The sequence of visualizations for this step is quite difficult to execute unless we have considerable meditation experience. If we cannot keep up, the main feeling to focus on is of a rain of figures and energy descending upon and dissolving into our very core. With this rain, we feel that all of our energies collect and absorb as well. As a result, our form as a Buddha-figure becomes fortified and more capable of containing the empowerments that follow. We discard any feelings we might have had of our form being merely a convenient pretense. Instead, we feel strong, vital and, in a sense, more authentic, like soil that has become moist and fertile after a spring shower. As an observer, we appreciate and bask in the vibrancy of this process, but without participating in it, like someone sitting on a covered porch and smelling the freshness that follows a rain.

Final Procedures before Receiving the Main Empowerments

After lifting our blindfold for a moment to note what color we see first, indicative of specific future attainments, we circumambulate the mandala three times clockwise once more, through the same corridor as before. Our teacher, Kalachakra, then assumes the form of his assistant and comes from the fourth floor down to where we are standing, as a participant, in the form of Vajravega in the black eastern entrance hall on the ground floor. To symbolize this, the master conferring the empowerment descends from the throne and stands in front of the powdered sand mandala. There he recites verses, known as words of truth, so that the disciples receive a clear indication of the Buddha-family trait with which they have the strongest affinity. As an observer, we stand watching this at the rear of the same hall, in the form of a simple Kalachakra.

The main disciples and a representative of the others then come forward and with both hands hold the flower they were given at the beginning of the day above a drawing of a simplified mandala placed on a tray. They let the flower drop, while reciting a mantra, and then return to their seats. The section of the mandala in which it lands indicates their closest Buddha-family trait. In the future, from among the nineteen closely bonding practices maintained through daily six-session yoga, we especially emphasize, as a practitioner, those practices that bond us closely with this trait. For example, if the flower falls in the southern quarter, we put special effort into the four types of generosity that create close bonds with the deep awareness of the equality of everyone. We make the smoothest progress to enlightenment through that path. We also receive, as a disciple, a confidential name, which is a variation of the name of the principal male figure of this Buddha-family. In our example, from Ratnasambhava we would obtain the name Ratnavajra.

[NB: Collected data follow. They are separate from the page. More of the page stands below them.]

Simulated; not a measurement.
{"formula": "CoV2O6", "space_group": "P2_1/c", "property": "electric field gradients and quadrupole couplings", "method": {"name": "r²SCAN+U (U = 2.3 eV on Co and 1 eV on V)", "program": "dft", "known_error": "In our tests on 74 crystals, none a known magnet or with a U, 83 quadrupole couplings lay typically 10% from the measured ones, but small ones can be far off, and in four salts with nearly degenerate d orbitals Fe's Mössbauer splittings were mostly 1.6 to 3 times too large."}, "notes": ["The gradients are for atoms at rest. Vzz is the tensor's principal value of largest size. A coupling is the size of eQVzz/h, for the isotope's tabulated quadrupole moment Q (Stone, IAEA, INDC(NDS)-0833, 2021). A site's number counts its element's sites in the structure's order.", "The gradients are those of the magnetic state, whose order, uneven filling of the orbitals or slight distortion can give a site a gradient or an asymmetry that the structure's symmetry forbids. Where it makes a site's atoms differ, the largest is given. An NQR line leaves out the hyperfine field of that order, which would split it.", "The remaining notes are on the crystal's structure and ground state.", "In our tests on oxides, the gap in r²SCAN with a U missed measured ones by 0.5 eV on average, and was about as often too wide as too narrow.", "r²SCAN+U can choose the wrong magnetic order, or give one to a crystal that really has none."], "caution": "Some of these results are doubtful; see the notes after them.", "structure": {"cell": {"a": 4.639, "b": 4.624, "c": 9.756, "beta": 117.61}, "sites": [["Co", "2a", 0, 0, 0], ["V", "4e", 0.3319, 0.0746, 0.3307], ["O", "4e", 0.0093, 0.7135, 0.3172], ["O", "4e", 0.3203, 0.1959, 0.496], ["O", "4e", 0.3776, 0.7037, 0.6784]], "relaxed_in": "r²SCAN+U (U = 2.3 eV on Co and 1 eV on V)", "starting_structure": "a guess, made by putting other elements into another crystal's structure, and relaxing or resizing it with learned potentials"}, "values": {"sites": {"Co": {"Vzz_1e21_V_per_m2": -9.83, "asymmetry": 0.38, "isotope": "59Co", "quadrupole_coupling_size_MHz": 99.8, "highest_NQR_line_MHz": 21.1}, "V": {"Vzz_1e21_V_per_m2": 3.97, "asymmetry": 0.58, "Vzz_axis": "at 74° to its shortest bond (to O)", "isotope": "51V", "quadrupole_coupling_size_MHz": 5.0, "highest_NQR_line_MHz": 1.03}, "O1": {"Vzz_1e21_V_per_m2": -3.55, "asymmetry": 0.83, "isotope": "17O", "quadrupole_coupling_size_MHz": 2.19, "highest_NQR_line_MHz": 0.597}, "O2": {"Vzz_1e21_V_per_m2": -2.98, "asymmetry": 0.93, "isotope": "17O", "quadrupole_coupling_size_MHz": 1.84, "highest_NQR_line_MHz": 0.493}, "O3": {"Vzz_1e21_V_per_m2": 3.56, "asymmetry": 0.78, "isotope": "17O", "quadrupole_coupling_size_MHz": 2.21, "highest_NQR_line_MHz": 0.605}}}, "ground_state": {"method": "r²SCAN+U", "program": "dft", "energy_above_hull_meV_per_atom": 32, "magnetic_order": "antiferromagnetic"}, "notes_on_the_results": {"notes": ["By Löwdin's projections, V's d orbitals hold 3.16 electrons, and dxy + dx²−y² − (dxz + dyz)/2 − dz² is +0.08, with z along the axis of Vzz. These counts move charge from anions to cations, so they compare only between sites with like neighbours, and to about 0.03 electron. A positive imbalance makes Vzz more positive, but uneven p orbitals, which aren't counted, often outweigh it.", "Where the asymmetry is near 1, Vzz's sign and axis say little.", "The remaining notes are on the crystal's structure and ground state.", "The crystal lies 32 meV per atom above another structure of this formula, one from the Materials Project in space group C2/m.", "Another structure of this formula, a measured one (COD 2002873) in space group P-1, lies 29 meV per atom below the crystal.", "The electrons with a U may settle in several states, and this is the lowest that a search found in this cell."]}, "run_times": {"this_property": ["r²SCAN+U single point with electric field gradients (36 atoms, 112 k-points, spin-polarised): 36 s on 16 vCPUs (AMD EPYC).", "r²SCAN+U single point (36 atoms, 112 k-points, spin-polarised): 41 s on 16 vCPUs (AMD EPYC).", "Together these used 21 vCPU-minutes."]}}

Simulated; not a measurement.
{"formula": "YbPO4", "space_group": "I4_1/amd", "property": "relaxed structure and ground state", "method": {"name": "vdW-DF3-opt2", "program": "VASP 6.6.1", "in_general": "The crystal is relaxed with density functional theory in VASP, a plane-wave PAW code, using vdW-DF3-opt2, a nonlocal van der Waals functional, with spin. DFT starts from a learned potential's guess (PET-MAD or PET-OMat) where that lies near the starting structure, and from the starting structure too where the guess goes far. A few collinear magnetic orders are tried wherever a moment survives, and the relaxation keeps the starting symmetry unless such an order lowers it. All this is at 0 K, for perfectly ordered crystals, without zero-point energy, spin–orbit coupling or a Hubbard U. VASP gives the energies, forces and stresses, and our own optimiser moves the atoms and the cell, with the stress corrected for the finite cutoff.", "caveats": ["The ground state's runs didn't search the filling of the open d or f shell, so a state of lower energy, perhaps with a gap, may have been missed."]}, "notes": ["Yb's 4f electrons are in the valence. Functionals often place such levels poorly, and we haven't tested vdW-DF3-opt2 on them."], "structure": {"origin_choice": 2, "cell": {"a": 6.844, "c": 6.029}, "sites": [["Yb", "4a", 0, 0.75, 0.125], ["P", "4b", 0, 0.25, 0.375], ["O", "16h", 0, 0.0733, 0.2143]], "relaxed_in": "vdW-DF3-opt2", "starting_structure": "a measured one from the Crystallography Open Database", "before_relaxation": {"space_group": "I4_1/amd", "origin_choice": 2, "cell": {"a": 6.809, "c": 5.964}, "sites": [["Yb", "4a", 0, 0.75, 0.125], ["P", "4b", 0, 0.25, 0.375], ["O", "16h", 0, 0.074, 0.215]]}}, "values": {"volume_Å3_per_atom": 11.77, "density_g_per_cm3": 6.3, "formation_energy_eV_per_atom": -2.893, "band_gap_eV": 0.0, "magnetic_order": "ferromagnetic", "net_spin_moment_μB_per_formula_unit": 1.0, "largest_atomic_spin_moment_μB": 0.81}, "measured": ["Measured at an unlisted temperature: a = 6.809 Å and c = 5.964 Å (Ni et al., American Mineralogist 80, 21, 1995; COD 9001660). The relaxed volume is 2.1% larger. In the measured cell, the relaxed fractional coordinates put every atom within 0.01 Å of its measured place."], "notes_on_the_results": {"notes": ["Relaxed YbPO₄: space group I4_1/amd, 12 atoms in the primitive cell, 11.77 Å³ per atom, 6.30 g/cm³", "Neighbours: Yb has 8 O (4 at 2.28 and 4 at 2.38 Å) [distorted YbO₈ triangular dodecahedron]. P has 4 O at 1.55 Å. O has 1 P at 1.55 Å and 2 Yb at 2.28 and 2.38 Å. The shortest Yb–Yb distance is 3.74 Å.", "Formation energy: −2.893 eV per atom, from fcc Yb (space group Fm-3m), black P (space group Cmce; measured enthalpies usually start from red P or else from white P, which lies higher) and O₂ molecules.", "Magnetism: ferromagnetic, with a net moment of 1.00 μB per formula unit (μ₀M = 0.165 T). The moments within atomic spheres, whose radii are about 0.4 of each atom's shortest bond and so grow with it, are Yb 0.81, O 0.04 μB.", "This is the lowest state found from 12 collinear starts. On the structure relaxed from parallel spins, rougher runs with fewer k-points give the states these energies in meV per Yb, by the share of Yb–Yb pairs that are opposed: parallel, 0; 1/4 at 3.74 Å, 1/4 at 5.67 Å and half at 5.70 Å, +15.1; 1/4 at 3.74 Å, 3/4 at 5.67 Å and half at 5.70 Å, +19.3; half at 3.74 Å, half at 5.67 Å and half at 5.70 Å, +27; all at 3.74 Å, all at 5.67 Å and none at 5.70 Å, +64. An order that turns over less often, as with two layers up and two down, or unevenly, as with one spin in four, lies closer to parallel spins, at +15.1 meV per Yb in the rougher runs, but isn't counted as the best other state. The list leaves out further states, from +27 up.", "Band gap (vdW-DF3-opt2): none, so it is a metal. The density of states at the Fermi level, averaged over about 0.1 eV, is 1.53 per eV per atom. Its spin polarisation is 100%, in favour of the minority spin. It is a half-metal: the majority spin has a gap of 5.96 eV, with the Fermi level 0.41 eV above the gap's lower edge."]}, "run_times": {"this_calculation": ["VASP, vdW-DF3-opt2 single point, 12 runs (12 atoms): from 2.1 min (4×4×4 k-mesh, spin-polarised, light settings) to 8.9 min (7×7×7 k-mesh, spin-polarised) on 16 vCPUs, summing to 42 min.", "VASP, vdW-DF3-opt2 single point, 5 runs (spin-polarised, light settings): from 29 min (48 atoms, 24 k-points) to 48 min (24 atoms, 64 k-points) on 32 vCPUs, summing to 3.3 h.", "The learned potential PET-OMat, finite-difference Hessian to precondition DFT's relaxation, 3 runs (12 atoms): 6 to 13 s each on 4 vCPUs (AMD EPYC), summing to 28 s.", "VASP, vdW-DF3-opt2 relaxation, 3 runs (12 atoms, spin-polarised): from 16 min (5×5×5 k-mesh, 6 steps) to 25 min (7×7×7 k-mesh, 5 steps) on 16 vCPUs (AMD EPYC), summing to 60 min.", "VASP, vdW-DF3-opt2 single point with band energies (12 atoms, 7×7×7 k-mesh, bands at 103 k-points, spin-polarised): 9.1 min on 16 vCPUs (AMD EPYC).", "Together these used 135 vCPU-hours."]}}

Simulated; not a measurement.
{"formula": "La4Co3O9", "space_group": "Pnma", "property": "orbital make-up of the electronic states", "method": {"name": "r²SCAN+U (U = 2.3 eV on Co), with Löwdin's projections of the states", "program": "our DFT code", "known_error": "In our tests on eleven compounds of Cr to Ni, VASP's U, which acts on other orbitals than our DFT code's, gave the d states 1 to 9 points more of the valence edge, in one made the lowest empty state another band's, and moved the d states' centre up by up to 0.4 eV and the anion's p down by up to 0.6 in the five where those were compared, while another choice of orbitals often changes a share by 10 to 60% of itself."}, "notes": ["Our DFT code projects the states on free atoms' orbitals, made orthogonal by Löwdin's method, and our own script averages over energy, so counts and shares are approximate.", "A shell's centre is the mean energy of the middle 80% of its filled states, over all its element's atoms, and its marks are the means around their 10% and 90% points. Its count includes its share of the bonds, so a formally empty shell has one too.", "What a shell has below the lowest energy that is counted, as in the 2s bands of N, O and F, is left out, so its count can be short.", "Energies are from the valence-band top, and states are counted down to −12 eV. A shell may have gaps between its marks, so its centre is a mean and needn't be a level. Weight in a distant band can pull a mark far out, and the centre too.", "The U lowers the filled states of the shell that it acts on and raises the empty ones, so these figures depend on its size.", "The shares of the highest filled and the lowest empty state are means over any states that are degenerate with them. Those within 0.3 eV can differ, since a flatter band nearby can outweigh that state.", "The rest of the states lies in shells that aren't named, such as most elements' outer s, or in no orbital, as between the atoms. Most metals' empty p shells aren't projected on, so their neighbours' counts and shares take in part of that weight.", "The d shell of La is wide enough to take in part of the neighbours' states, so its weight in the filled states can be too high.", "The f shell of La is empty in the free atom, so its count is mixed in from other states, and its weight in the filled states depends much on the projection.", "r²SCAN puts the empty f levels of La too low, so their share of the lowest empty states can be too high.", "The remaining notes are on the crystal's structure and ground state.", "In our tests on oxides, the gap in r²SCAN with a U missed measured ones by 0.5 eV on average, and was about as often too wide as too narrow.", "r²SCAN+U can choose the wrong magnetic order, or give one to a crystal that really has none."], "caution": "The crystal's structure or ground state is in some doubt; see the notes after the results.", "values": {"filled_shells": {"La 5d": {"electrons_per_atom": 1.2, "centre_eV": -3.61, "lower_mark_eV": -5.2, "upper_mark_eV": -1.9}, "La 4f": {"electrons_per_atom": 0.2, "centre_eV": -2.65, "lower_mark_eV": -4.6, "upper_mark_eV": -1.1}, "Co 3d": {"electrons_per_atom": 7.2, "centre_eV": -2.89, "lower_mark_eV": -5.5, "upper_mark_eV": -0.5}, "O 2p": {"electrons_per_atom": 4.9, "centre_eV": -3.17, "lower_mark_eV": -5.2, "upper_mark_eV": -1.3}}, "shares_within_0.3_eV_of_the_valence_band_top_percent": {"Co 3d": 54, "O 2p": 41, "La 5d": 1, "La 4f": 1, "the rest": 3}, "shares_within_0.3_eV_of_the_conduction_band_bottom_percent": {"Co 3d": 56, "La 5d": 19, "La 4f": 10, "O 2p": 8, "the rest": 8}, "shares_of_the_highest_filled_state_percent": {"Co 3d": 62, "O 2p": 35, "La 4f": 1, "the rest": 2}, "shares_of_the_lowest_empty_state_percent": {"Co 3d": 37, "La 5d": 25, "La 4f": 8, "O 2p": 6, "the rest": 24}}, "structure": {"cell": {"a": 5.471, "b": 28.397, "c": 5.7}, "sites": [["La", "8d", 0.2579, 0.0496, 0.0157], ["La", "8d", 0.2349, 0.1724, 0.9814], ["Co", "4c", 0.2036, 0.25, 0.4422], ["Co", "8d", 0.2489, 0.1102, 0.4993], ["O", "4c", 0.3383, 0.25, 0.1132], ["O", "8d", 0.0147, 0.6187, 0.7377], ["O", "8d", -0.0073, 0.6027, 0.2421], ["O", "8d", 0.2168, 0.6892, 0.0767], ["O", "8d", 0.2616, 0.5305, 0.9313]], "relaxed_in": "r²SCAN+U (U = 2.3 eV on Co)", "starting_structure": "a calculated one from the Materials Project"}, "ground_state": {"method": "r²SCAN+U", "program": "our DFT code", "energy_above_hull_meV_per_atom": 20, "magnetic_order": "antiferromagnetic"}, "notes_on_the_results": {"notes": ["The remaining notes are on the crystal's structure and ground state.", "The electrons with a U may settle in several states, and this is the lowest that a search found in this cell."]}, "run_times": {"this_property": ["Our DFT code, r²SCAN+U single point with density of states (64 atoms, 75 k-points, 300-point k-mesh for the density of states, spin-polarised): 37 min on 16 vCPUs (AMD EPYC)."]}}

This confidential name is used only when we need to repeat it when taking or reaffirming our vows during our next Kalachakra empowerment and in our sadhana practice up to that time. It is not used in any other context. Since most tantric practitioners receive empowerment many times, they discover new affiliations and receive new names on each occasion. Therefore the ones obtained at any specific empowerment are not regarded permanent, but just indicative of our present needs. With each new Kalachakra initiation, we change our name and emphasize other closely bonding practices if the flower falls in a different quadrant from before.

Our teacher, Kalachakra, then returns our flower and we place it on the top of our head. From the circumstance of the sensation of the flower touching our head, we experience blissful awareness of voidness. In the next chapter, we shall discuss how to generate this awareness and what, as an observer, we can best feel at this and similar points during the rest of the empowerment. Our teacher, Kalachakra, now returns to the fourth floor of the mandala palace and sits once more on his throne. We remove our blindfold and imagine seeing clearly all the details of the mandala world. Our teacher, Kalachakra, introduces and describes all the figures and we recite certain words to bond closely with them all. The first day of the actual empowerment usually ends here.